Why the circular economy matters to stalled SDGs
The logic is increasingly hard to ignore. The Global Resources Outlook 2024 said the world is consuming ever more natural resources while remaining off track on the SDGs. In a take-make-dispose economy, that translates into more extraction, more waste, more pollution and more pressure on land, water and energy systems that support multiple goals at once.
The latest Circularity Gap Report 2025 update sharpened the warning, finding global circularity had fallen to 6.9% even as recycling volumes grew. That suggests efficiency gains are being outpaced by overall demand for virgin materials, making it harder to cut emissions, limit waste and reduce damage to ecosystems.
Circular economy policies reach beyond recycling
In practice, the shift is broader than better recycling. It includes designing products to last longer, making repair and reuse commercially viable, remanufacturing industrial equipment, using more secondary materials in construction and manufacturing, and cutting food loss while returning nutrients safely to soils.
That cross-sector reach is what makes the circular economy attractive to SDG advocates. A more circular built environment can lower demand for cement, steel and other high-emissions materials. More repairable consumer goods can reduce household costs and waste. Stronger recovery systems for electronics, batteries and packaging can improve resource security while limiting leakage into rivers and oceans.
The warning signs have been building for years
This is not a sudden policy turn. In 2020, Circle Economy warned that the world was only 8.6% circular, already showing that material use was rising faster than recovery. By the 2023 SDG Summit, Reuters reported that world leaders were declaring the goals “in peril” and warning that progress on most targets was either too slow or moving backward.

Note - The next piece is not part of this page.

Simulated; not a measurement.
{"formula": "CuZn2AlSe4", "space_group": "I-42m", "property": "surface energy and band edges", "of": {"face": "(0 0 1)", "termination": "half a plane of Zn, with 2 Se at 1.43 Å beneath it as cut"}, "method": {"name": "r²SCAN on a slab, with HSE06 for the band edges that are marked so", "program": "dft", "known_error": "In our tests on ten faces, ionisation energies were on average 0.4 eV off in HSE06 and 0.8 in r²SCAN, and up to 1.1 and 1.7 too low (MgO), and seven faces' affinities 0.3 and 0.4 eV off on average, and up to 0.9 and 1.2; the surface energy is untested."}, "notes": ["The cut leaves half of one plane on each side, and a face that ends in a whole plane can have very different values.", "The cut breaks 12.6 Zn–Se (2.45 Å) bonds per nm², for the two new faces together.", "The slab is bare and stoichiometric. A learned potential (PET-OMat) chose its cut and starting positions, from which r²SCAN relaxed it, with its middle held. A reconstruction may have been missed.", "The remaining notes are on the crystal's structure and ground state.", "r²SCAN puts Cu's and Ag's filled d levels too high, so such a compound's gap is typically 0.6 to 1.1 eV too narrow, and can close."], "caution": "Some of these results are doubtful; see the notes after them.", "values": {"surface_energy_J_per_m2": 0.57, "ionisation_energy_eV": 5.08, "electron_affinity_eV": 3.62, "ionisation_energy_hse06_eV": 5.66, "electron_affinity_hse06_eV": 3.42, "gap_at_face_eV": 1.47, "tensile_surface_stress_averaged_over_directions_N_per_m": -0.1, "outer_atoms_move_out_from_slab_middle_A": {"Zn": -1.3}}, "structure": {"cell": {"a": 5.633, "c": 11.182}, "sites": [["Cu", "2a", 0, 0, 0], ["Zn", "4d", 0, 0.5, 0.25], ["Al", "2b", 0, 0, 0.5], ["Se", "8i", 0.2485, 0.2485, 0.3781]], "relaxed_in": "r²SCAN", "starting_structure": "a calculated one, made by putting other elements into a structure from the Materials Project or the Crystallography Open Database and relaxing it with the learned potential PET-OMat", "slab": {"atoms": 32, "thickness_A": 22.4, "surface_cell": {"a": 5.63, "b": 5.63, "gamma": 90.0}}}, "ground_state": {"method": "r²SCAN", "program": "dft", "energy_above_hull_meV_per_atom": 0, "magnetic_order": "none"}, "notes_on_the_results": {"notes": ["Relaxing moves Zn atoms by up to 1.3 Å, so the values are of a face that has rearranged, and may no longer end as it was cut."]}, "run_times": {"this_property": ["The learned potential PET-OMat, first guess at the structure, which DFT may not use (8 atoms): 14 s on 4 vCPUs (AMD EPYC).", "The learned potential PET-OMat, screening and relaxations of candidate slabs, 3 runs (at most 128 atoms): from 33 s (1 face) to 6.3 min (13 faces) on 16 vCPUs (AMD EPYC), summing to 7.9 min.", "r²SCAN single point, 4 runs (cell with vacuum): from 23 s (40 atoms, 9 k-points) to 55 s (64 atoms, 8 k-points) on 16 vCPUs (AMD EPYC), summing to 2.3 min.", "r²SCAN single point, 9 runs: from 11 s (8 atoms, 63 k-points) to 70 s (32 atoms, 16 k-points, cell with vacuum) on 4 vCPUs (AMD EPYC), summing to 5.0 min.", "r²SCAN relaxation in a fixed cell, 6 runs (cell with vacuum): from 15 s (24 atoms, 9 k-points, 5 steps) to 59 s (64 atoms, 6 k-points, 4 steps) on 16 vCPUs (AMD EPYC), summing to 3.1 min.", "r²SCAN single point with band energies, 3 runs (cell with vacuum): from 38 s (32 atoms, 16 k-points, bands at 28 k-points) to 2.8 min (64 atoms, 8 k-points, bands at 18 k-points) on 16 vCPUs (AMD EPYC), summing to 4.1 min.", "r²SCAN single point with band energies (8 atoms, 75 k-points, bands at 1 k-point): 8 s on 4 vCPUs (AMD EPYC).", "HSE06 single point (8 atoms, 75 k-points): 16 s on 16 vCPUs (AMD EPYC).", "HSE06 single point, 3 runs (cell with vacuum): from 3.6 min (24 atoms, 4 k-points) to 62 min (48 atoms, 3 k-points) on 16 vCPUs (AMD EPYC), summing to 69 min.", "Together these used 24 vCPU-hours.", "These runs were for 3 cuts of its faces together."]}}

The message now is that circularity cannot remain a side issue in sustainability plans. If governments want a credible path to revive the SDGs, they will need to pair circular design, finance, standards, trade rules and better data with social protections that make the transition fair. The circular economy is not a magic fix, but it is increasingly one of the few frameworks that addresses the development agenda’s delivery problem and the global economy’s waste problem at the same time.